Development of New Acoustic Signal Processing Technology that Simultaneously Recognizes the Voices of Multiple Speakers
－Making it possible to convert conversations into text using speech recognition－
Researchers from the laboratory of Associate Professor Nobutaka Ono of the Principles of Informatics Research Division, National Institute of Informatics, the Research Organization of Information and Systems, an Inter-University Research Institute Corporation (NII; Director General, Masaru Kitsuregawa; Chiyoda Ward, Tokyo) and researchers including Professor Shoji Makino from the Life Science Center of Tsukuba Advanced Research Alliance (TARA), University of Tsukuba (President, Kyosuke Nagata; Tsukuba City, Ibaraki Prefecture) have developed a new acoustic signal processing technology that makes it possible to separate individual voices from the overlapping voices of multiple speakers recorded using multiple devices, and thereby, to simultaneously recognize multiple voices. This result was announced by Specially Appointed Assistant Professor Keiko Ochi from Ono Laboratory/Principles of Informatics Research Division, NII, at Interspeech, a leading international conference in the field of speech communication, held this month in San Fransisco, USA. The technology allows speech recognition in situations such as meetings where multiple speakers are talking at the same time, without using any special equipment.

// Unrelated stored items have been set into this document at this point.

Computed values

crystal	space group	functional	average volume per atom [Å³/atom]
AuAg4Sn	C2/m	MACE-MPA-0 (machine-learned potential)	18.9
CaInAlCl$_{5}$F	P1	DFT (r2SCAN)	26.1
Simulation summary

Zr(O<sub>1−x</sub>S<sub>x</sub>)<sub>2</sub> (x = 0.125) in #14, chemically disordered alloy / r²SCAN (remark: The cell didn't keep the structure that is given, since its atoms moved up to 1.0 Å from their sites, so its values are those of a distorted form) / atomic volume 12.9 Å³ per atom
C0.933Sn0.067 in Fd-3m, random alloy / r²SCAN (remark: Its mixing energy is beyond any such alloy's, so the calculation probably failed) / atomic volume 6.8 Å³ per atom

KBiTe2 (R-3m) | r2SCAN+rVV10 shifted to the HSE06 gap | theoretical onset–gap separation (E_onset − E_gap): 0.25 eV | direct absorption edge (α = 10 μm⁻¹): 2.13 eV | direct absorption coefficient at 589 nm: 7.5 per μm | ideal solar cell efficiency for a 0.5 μm thick absorber with direct absorption only: 20.6 %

YSbOSe2 (P4/nmm) | HSE | calculated band gap including spin-orbit coupling 0.14 eV
As2Po (P-3m1, #164) | HSE | calculated band gap including spin-orbit coupling 0.00 eV
Zr12Co6Bi (Im-3) | r²SCAN | calculated band gap including spin-orbit coupling 0.00 eV
CaIr2Sn2 (P4/nmm, #129) | r²SCAN | calculated band gap including spin-orbit coupling 0.00 eV
HfZrS (C2/m) | r²SCAN | calculated band gap including spin-orbit coupling 0.00 eV
CuInSSe (R3m, #160) | HSE | calculated band gap including spin-orbit coupling 0.00 eV; vs experiment: CuInSSe (alloy, I-42d): band gap 1.2 eV
Au2GaZr (Fm-3m, #225) | r²SCAN | calculated band gap including spin-orbit coupling 0.00 eV
Hf4N4Ta (I4/m, #87) | r²SCAN | calculated band gap including spin-orbit coupling 0.00 eV
PtSi3Sr2 (Fmmm, #69) | r²SCAN | calculated band gap including spin-orbit coupling 0.00 eV
B3HfNi (Cmcm, #63) | r²SCAN | calculated band gap including spin-orbit coupling 0.00 eV
NbRuTa14 (Cmmm, #65) | r²SCAN | calculated band gap including spin-orbit coupling 0.00 eV
P4TiW3 (Pm, #6) | r²SCAN | calculated band gap including spin-orbit coupling 0.00 eV
K4NaNp3O12 (Im-3m) | r²SCAN | calculated band gap including spin-orbit coupling 0.34 eV
La3RhSn2 (Pnma, #62) | HSE | calculated band gap including spin-orbit coupling 0.00 eV
Al3C3W4Y2 (C2/c, #15) | r²SCAN | calculated band gap including spin-orbit coupling 0.00 eV
Pd4Sb3Sr2Zn (P-4m2, #115) | r²SCAN | calculated band gap including spin-orbit coupling 0.00 eV
PSb2Sc4Se (P2/m, #10) | r²SCAN | calculated band gap including spin-orbit coupling 0.00 eV
CrPt2 (I4/mmm, #139) | r²SCAN | calculated band gap including spin-orbit coupling 0.00 eV
Sb4Se3 (R-3m, #166) | r2SCAN+rVV10 | calculated band gap including spin-orbit coupling 0.00 eV
HgIn4Te2Se (P2/m) | HSE | calculated band gap including spin-orbit coupling 0.00 eV
AuIn3La6 (Pnnm, #58) | r²SCAN | calculated band gap including spin-orbit coupling 0.00 eV
Ba2SrTe2 (P4/mbm, #127) | r2SCAN+rVV10 | calculated band gap including spin-orbit coupling 0.00 eV
Ca3Sn (P63/m, #176) | r²SCAN | calculated band gap including spin-orbit coupling 0.00 eV
Ag3Au4Pd (I4/mmm, #139) | r²SCAN | calculated band gap including spin-orbit coupling 0.00 eV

Calculated properties

Hf3TaRh2 (P4/mmm) was studied in PET-MAD-S 1.6 (machine-learned potential), where its elastic stiffness c44 equals 63.30 GPa and its Poisson's ratio νH in the Hill approximation equals 0.370.
Experimentally, Ag1 La1 O4 Ti1 (P4/nmm) has a volume of 13.31 Å³/atom (diffraction). Within PET-MAD-S 1.6 (machine-learned potential), Ag1 La1 O4 Ti1 (P4/nmm, no. 129) is found to have an average volume per atom of 13.9 Å3/atom.
Within r²SCAN, Ba1 Pb4 Sr1 Te6 (C2/m, no. 12) (-2.4% uniaxial strain along [010]) is found to have a longest center-to-vertex distance in the Pb coordination polyhedron of 3.355 angstrom and an average transverse strain of 0.782 %.
Ag1 Cu1 Zn2 (I-4m2, no. 119) was studied in BEEF-vdW, where its average volume per atom equals 15.2 Å3/atom.
Within PET-MAD-S 1.6+D3(BJ) (machine-learned potential), LiBa2CuSb2 (P-6m2) is found to have a lowest q = 0 optical phonon frequency ν_opt (minus sign if imaginary) of 71.46 cm⁻¹, an average κL at 300 K of 2.270 W/mK, a κL perpendicular to c at 300 K of 2.260 W/mK, a c-axis lattice thermal conductivity at 300 K of 2.289 W/mK and an isotopically pure lattice thermal conductivity κ_pure at 300 K, averaged over x, y and z of 2.308 W/mK.
Ir1 N2 Rh1 Sr2 (Pmmm, no. 47) was studied in PBEsol, where its formation enthalpy equals -0.62 eV per atom.
Nb1 Ni1 Sn1 (F-43m, no. 216) was studied in LDA, where its DOS within ~0.2 eV of EF equals 1.215 states/eV per atom and its average Fermi velocity equals 2.348 10⁵ m/s.
Within PBEsol, C1 Mg2 Sc6 (Fm-3m, no. 225) (on the lattice of Mg2Sc6O) (remark: doubtful: the average over energy may be far from the value at the Fermi level itself, and can even change the other way) is found to have a DOS within ~0.2 eV of EF of 1.322 states/eV per atom.
Within HSE06, Cd2 Se1 Te2 Zn1 (I-4m2, no. 119) (+3.6% shear strain between [001] and [100]) is found to have an average nearest-neighbor distance ⟨dNN⟩ of 2.670 angstrom, a minimum first-shell distance around Te of 2.659 angstrom and a longest center-to-vertex distance in the Te coordination polyhedron of 2.829 angstrom.
Within MACE-MPA-0 (machine-learned potential), Au4 Ti1 (I4/m, no. 87) (-0.75% uniaxial strain along [100]) is found to have a strain energy per atom of 0.243 meV/atom and a uniaxial stress (tension positive) of -0.591 GPa.
Within PBEsol, Cd4 Mg1 S1 Se4 (Imm2, no. 44) is found to have a formation enthalpy of -0.72 eV per atom.
KLi2Ag2NBr2 (R-3m) was studied in OFR2, where its harmonic mean of the directional hole effective masses equals 1.117 m₀.
Measurements on Au0.5Pt0.5 (alloy) find a band gap of 0 eV (metallic, no gap). Au1 Pt1 (P4/mmm, no. 123) (1 + 1 superlattice) was studied in HSEsol, where its calculated E_gap equals 0.00 eV.
Within r²SCAN, Ba1 Cu1 O2 Se1 Sr1 (I4/mmm, no. 139) (+1.5% biaxial strain in the (001) plane, other dimensions held) is found to have a DOS within ~0.4 eV of EF of 0.353 states/eV per atom, a strain energy per atom of 5.816 meV/atom and an average in-plane stress (σxx + σyy)/2 (tensile > 0) of 3.027 GPa.
MgWPd6 (P4/mmm) was studied in PBEsol (remark: doubtful), where its phonon-limited in-plane resistivity ρab at 300 K equals 32.27 μΩ-cm, its phonon contribution to the c-axis resistivity at 300 K equals 60.18 μΩ-cm, its electron-phonon coupling strength λ equals 0.131 and its electronic mean free path ℓ at 300 K equals 12.17 nm.
Within rVV10, Mo2 Se6 W1 (Cm, no. 8) (at 1 GPa) is found to have an average volume per atom of 20.9 Å3/atom.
Computed values

ωB97M-V//PBE0-D3(BJ) predicts that the gas-phase reaction SiH(NMe2)3 + HF → SiHF(NMe2)2 + HNMe2 (remark: not checked against measurements) has an enthalpy change of the reaction at 298 K of -88.8 kJ/mol, a reaction Gibbs energy, ΔrG, at T = 298 K and p = 1 bar of -100 kJ/mol, a reaction Gibbs energy, ΔrG, at T = 500 K and p = 1 bar of -108 kJ/mol and a reaction Gibbs energy, ΔrG, at T = 700 K and p = 1 bar of -116 kJ/mol. optB88-vdW//rev-vdW-DF2 gives the reaction OH* → H* + O* on Si-terminated tetragonal MoSi2(112) precovered with 14.5 O per nm² (1.24 nm² of surface per periodic cell) (remark: the same calculation in rev-vdW-DF2 missed its lab check on clean surfaces' barriers; the surface itself rearranges; the layer rearranges into a lower form than its reference; the layer has a lower arrangement that the search missed; counts from the reactant's rearranged layer; the top may be too high, as its layer is in a higher form than the reactant's; may include a further rebuilding of the surface) a forward barrier Ea,fwd, referenced to the adsorbed reactant of 1.28 eV. r2SCAN with semicore states gives an O atom (bonded to 1 In, 1 Ga and 2 Zn at 1.89 to 2.17 Å) in low-density amorphous InGaZnO4 (5.53 g/cm³) (no defects, quench #3) (remark: such values missed their lab check; a learned potential made the glass) a ¹⁷O QCC (C_Q) of 2.54 MHz. HSE06 predicts that a Pd_i center in α-Si3N4 [P31c] (remark: a lower state may be missing; this method missed its lab check on levels) has a free-to-bound emission linewidth at room temperature (electron capture in charge state +1) of 0.62 eV. HSE06-D3(BJ)//r2SCAN+rVV10 predicts that the etch reaction SrF2(s) + C2H6(g) → SrF(C2H5)(g) + HF(g) of bulk SrF2 [Fm-3m] (remark: only r2SCAN+rVV10 has a lab check's verdict) has an energy of the overall reaction per atom removed of 7.40 eV. RPBE gives a 6-atom Au cluster on Ag(111) (lowest form found, unreacted with the surface) (remark: the same calculation in r2SCAN+rVV10 missed its lab check; a larger cell may hold a lower, longer shape) an island binding energy per atom with respect to well-separated adatoms (> 0 if bound) of 0.11 eV, an energy required to detach a single atom from the cluster onto the bare surface as an isolated adatom of 0.23 eV, an E_f/atom, referenced to the bulk metal of 0.22 eV, an average binding energy per atom of the supported cluster, free-atom reference (positive = bound) of 2.24 eV, a fragmentation energy, N → 4 + 2 atoms, both fragments adsorbed of 0.43 eV and a fragmentation energy, N → 3 + 3 atoms, both fragments adsorbed of 0.24 eV. rev-vdW-DF2 predicts that CH3I adsorbed on Mo(321) has a change in zero-point energy upon adsorption of 0 eV, an adsorbate net charge from Bader charge analysis of -0.06 e, a ΔΦ upon adsorption (1 adsorbate per 1.11 nm²) of -0.63 eV and a highest harmonic vibrational frequency of the adsorbate of 3108 cm⁻¹. RPBE ΔSCF on r2SCAN+rVV10 geometries predicts that a C atom (in CH; bonded to H, and to O and Ir of the surface) of reacted CH2 (split into CH (on Ir and O) and H (on Ir)) on (2×2)-O_fcc/Ir(111) at θ_O = 0.25 (areal coverage of 0.98 per square nanometer) (remark: not checked against measurements; other products may be lower) has a C 1s binding energy shift relative to C bonded to 4 H in gas-phase CH4, with the work function of the adsorbate-free surface added of -0.24 eV.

DFT results

gaseous CH2FCH2 (name: 2-fluoroethyl radical) was studied in ωB97X-D3(BJ), where its lowest net Hirshfeld charge on any CH<sub>2</sub> fragment equals 0.02 e, its highest Hirshfeld charge on any CH<sub>2</sub> group equals 0.11 e, its F partial atomic charge (Hirshfeld) equals -0.13 e, its minimum Hirshfeld spin population on a single CH<sub>2</sub> group equals 0.14, its maximum Hirshfeld α − β electron population of any one CH<sub>2</sub> group equals 0.85 and its F Hirshfeld spin population equals 0.01.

Speech recognition has improved greatly in recent years. However, in multi-speaker environments such as conversations or meetings, recognition deteriorates due to the voices of different speakers overlapping, and this is a major problem. With the aim of solving this problem, research is being carried out on "sound source separation" technology that separates the voices of each speaker in situations where the voices of multiple speakers are mixed together.
When sound is recorded using multiple recording devices, not only will the recording start time of the signals recorded by each device be different but the sampling frequency (frequency when converting sound pressure signals to discrete signal time series) will differ slightly for each device. Conventional sound source separation technology cannot deal with these kinds of signals, and therefore, a special piece of equipment called a microphone array is needed to make a simultaneous recording using multiple microphones.
However, the research group from NII and the University of Tsukuba has developed a new signal processing technology that synchronizes multiple signals after they have been recorded asynchronously using multiple devices.
By combining this technology with high-speed blind source separation technology developed previously in the Ono Laboratory to separate conversations in which the voices of multiple speakers are intermingled into individual voices, and then employing speech recognition, the researchers have succeeded in greatly improving speech recognition performance in a multi-speaker environment.
A possible example of application of this technology is an automatic minutes-taking system for meetings, as described below:
Recording: Meeting participants each bring their own smartphone and use it to record the conversation during the meeting.
Synchronization: The speech recorded by each participant's smartphone is not synchronized, and so the signal processing technology developed through this joint research is used to automatically synchronize the speech at an accuracy within 1 millisecond.
Separation: The speech recorded by each smartphone will include voices other than that of the smartphone's owner, so blind source separation technology is used to separate the voices of each participant.
Recognition: The separated voices are converted into text using speech recognition technology.
Research is also underway at NII to implement this technology as a Web-based GUI system.
These studies are supported by a JSPS Grant-in-Aid for Scientific Research (JP16H01735).